A water rescue should ONLY be performed by a person, or people, who have the proper equipment and training, such as Search and Rescue teams, Lifeguards, Fire and  EMT respondents, police, and other individuals with the proper training.

The best thing an untrained person can do is CALL FOR HELP.

Reach Throw Don't Go
Reach Throw Don’t Go Poster

In the mean time, there are ways to assist a person experiencing aquatic distress while waiting for help to arrive.


Items that can be extended out to the victim can be used to pull her or him to safety.

Examples of reaching objects include, but are not limited to:  a fishing pole, a towel, a reaching pole, an oar or paddle, a stick, or a pool noodle.

When extending an object out to a person in aquatic distress

  1. Stay out of the water,
  2. Firmly brace yourself while keeping your weight low to the ground,
  3. Lie down or stand with your legs bent and your feet spread apart and,
  4. Reach out to the victim with the object, lean away from the victim, and use a hand-over-hand grasp on the object to slowly bring the victim to the shore (or the boat).


Items that float can be thrown to the victim to provide her or him with a flotation device until help arrives.

Examples of throwing items include, but are not limited to: a pool noodle, a life vest, an inflated beach ball, a rescue ring (ring buoy), an empty gas can, an empty cooler,  a rope (heaving line), a rescue tube or buoy, or a reaching pole.

Items with attached ropes are preferred however, not always available in emergency situations.

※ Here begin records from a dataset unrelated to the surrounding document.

Relaxed structures: Rh3MnAs4

In Rh3MnAs4, every Mn atom was replaced by V or Re. Each began in the structure of Rh3MnAs4, and the atoms and the lattice relaxed within its symmetry.

Rh3MnAs4 (Pm), spin-polarized, relaxed in PBEsol (our DFT code):
{"group": "Pm", "cell": {"a": 5.505, "b": 3.543, "c": 6.054, "beta": 90.33}, "sites": [["As", "1a", 0.3033, 0, 0.2735], ["As", "1a", 0.8188, 0, 0.621], ["As", "1b", 0.1911, 0.5, 0.7885], ["As", "1b", 0.7123, 0.5, 0.103], ["Mn", "1a", 0.001, 0, 0.999], ["Rh", "1a", 0.5004, 0, 0.8947], ["Rh", "1b", 0.0053, 0.5, 0.3931], ["Rh", "1b", 0.5031, 0.5, 0.4979]]}

Rh3MnAs4 (Pm), spin-polarized, relaxed in MS-PBEl (VASP) (doubtful):
{"group": "Pm", "cell": {"a": 5.6, "b": 3.582, "c": 6.059, "beta": 90.12}, "sites": [["As", "1a", 0.3063, 0, 0.2776], ["As", "1a", 0.8166, 0, 0.6174], ["As", "1b", 0.1969, 0.5, 0.7861], ["As", "1b", 0.7037, 0.5, 0.1063], ["Mn", "1a", 0.9991, 0, 0.0033], ["Rh", "1a", 0.501, 0, 0.8929], ["Rh", "1b", 0.0067, 0.5, 0.3899], ["Rh", "1b", 0.505, 0.5, 0.4972]]}

Rh3MnAs4 (Pm), spin-polarized, relaxed in HSE06 (our DFT code):
{"group": "Pm", "cell": {"a": 5.65, "b": 3.654, "c": 6.138, "beta": 91.22}, "sites": [["As", "1a", 0.3028, 0, 0.2886], ["As", "1a", 0.8058, 0, 0.6062], ["As", "1b", 0.2124, 0.5, 0.7735], ["As", "1b", 0.6839, 0.5, 0.122], ["Mn", "1a", 0.9991, 0, 0.9915], ["Rh", "1a", 0.5102, 0, 0.9035], ["Rh", "1b", 0.0075, 0.5, 0.3928], ["Rh", "1b", 0.5136, 0.5, 0.4926]]}

Rh3MnAs4 (Pm), spin-polarized, relaxed in AM05 (SIESTA):
{"group": "Pm", "cell": {"a": 5.565, "b": 3.558, "c": 6.061, "beta": 90.25}, "sites": [["As", "1a", 0.3049, 0, 0.2742], ["As", "1a", 0.819, 0, 0.6201], ["As", "1b", 0.1905, 0.5, 0.7885], ["As", "1b", 0.7094, 0.5, 0.1037], ["Mn", "1a", 0.9989, 0, 0.0016], ["Rh", "1a", 0.4984, 0, 0.8927], ["Rh", "1b", 0.0081, 0.5, 0.391], ["Rh", "1b", 0.506, 0.5, 0.499]]}

Rh3VAs4 (Pm), spin-polarized, relaxed in PBEsol (our DFT code):
{"group": "Pm", "cell": {"a": 5.615, "b": 3.516, "c": 6.144, "beta": 90.4}, "sites": [["As", "1a", 0.3045, 0, 0.2767], ["As", "1a", 0.8176, 0, 0.6225], ["As", "1b", 0.1995, 0.5, 0.7783], ["As", "1b", 0.7023, 0.5, 0.112], ["Rh", "1a", 0.4979, 0, 0.8931], ["Rh", "1b", 0.0094, 0.5, 0.3927], ["Rh", "1b", 0.5091, 0.5, 0.4926], ["V", "1a", 0.9949, 0, 0.0028]]}

Rh3VAs4 (Pm), spin-polarized, relaxed in HSE06 (our DFT code):
{"group": "Pm", "cell": {"a": 5.63, "b": 3.574, "c": 6.14, "beta": 91.15}, "sites": [["As", "1a", 0.306, 0, 0.2833], ["As", "1a", 0.8158, 0, 0.616], ["As", "1b", 0.2043, 0.5, 0.7748], ["As", "1b", 0.6905, 0.5, 0.1181], ["Rh", "1a", 0.5051, 0, 0.9002], ["Rh", "1b", 0.0046, 0.5, 0.3935], ["Rh", "1b", 0.5083, 0.5, 0.4919], ["V", "1a", 0.0007, 0, 0.993]]}

Rh3ReAs4 (Pm), relaxed in MS-PBEl (VASP):
{"group": "Pm", "cell": {"a": 5.648, "b": 3.525, "c": 6.223, "beta": 90.62}, "sites": [["As", "1a", 0.3078, 0, 0.279], ["As", "1a", 0.8146, 0, 0.6189], ["As", "1b", 0.2017, 0.5, 0.7744], ["As", "1b", 0.7009, 0.5, 0.1133], ["Re", "1a", 0.004, 0, 0.001], ["Rh", "1a", 0.5018, 0, 0.8909], ["Rh", "1b", 0.002, 0.5, 0.3993], ["Rh", "1b", 0.5026, 0.5, 0.4939]]}

Rh3ReAs4 (Pm), relaxed in HSE06 (our DFT code):
{"group": "Pm", "cell": {"a": 5.691, "b": 3.47, "c": 6.209, "beta": 90.81}, "sites": [["As", "1a", 0.3085, 0, 0.2765], ["As", "1a", 0.8141, 0, 0.621], ["As", "1b", 0.2027, 0.5, 0.772], ["As", "1b", 0.7021, 0.5, 0.1148], ["Re", "1a", 0.0055, 0, 0.0015], ["Rh", "1a", 0.5032, 0, 0.8908], ["Rh", "1b", 0.0001, 0.5, 0.4016], ["Rh", "1b", 0.4989, 0.5, 0.4927]]}

Rh3ReAs4 (Pm), relaxed in AM05 (SIESTA):
{"group": "Pm", "cell": {"a": 5.704, "b": 3.506, "c": 6.226, "beta": 90.55}, "sites": [["As", "1a", 0.3076, 0, 0.2785], ["As", "1a", 0.8129, 0, 0.6186], ["As", "1b", 0.2006, 0.5, 0.7725], ["As", "1b", 0.6997, 0.5, 0.1152], ["Re", "1a", 0.0015, 0, 0.0026], ["Rh", "1a", 0.4991, 0, 0.89], ["Rh", "1b", 0.0068, 0.5, 0.3974], ["Rh", "1b", 0.5071, 0.5, 0.4959]]}
Relaxed structures: W2MoO9

In W2MoO9, every W atom was replaced by Cr, Te or Re. Each began in the structure of W2MoO9, and the atoms and the lattice relaxed within its symmetry.

Te2MoO9 (P4/mmm), held on the lattice of W2MoO9, relaxed in LDA (VASP):
{"group": "P4/mmm", "cell": {"a": 3.784, "c": 11.352}, "sites": [["Mo", "1a", 0, 0, 0], ["O", "1b", 0, 0, 0.5], ["O", "2f", 0, 0.5, 0], ["O", "2g", 0, 0, 0.1649], ["O", "4i", 0, 0.5, 0.3299], ["Te", "2g", 0, 0, 0.333]]}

When throwing an object to a person in aquatic distress

  1. Prepare to throw the item.  If the item has a rope, place your forward foot on the end of the rope to prevent losing control of the rope.
  2. When you are ready to throw, yell to the victim, make eye contact, and tell her or him that you are going to throw an item.  Tell him or her to try to catch the object.
  3. Try to throw the object upwind or up current from the victim.  If the object has an attached rope or line, throw it over the head of the victim ensuring the line drops within his or her reach.

Provide Aid

In most cases it will be necessary to warm the victim, and continue to keep her or him warm until help arrives.  If the victim is still panicking, be reassuring and attempt to calm the victim.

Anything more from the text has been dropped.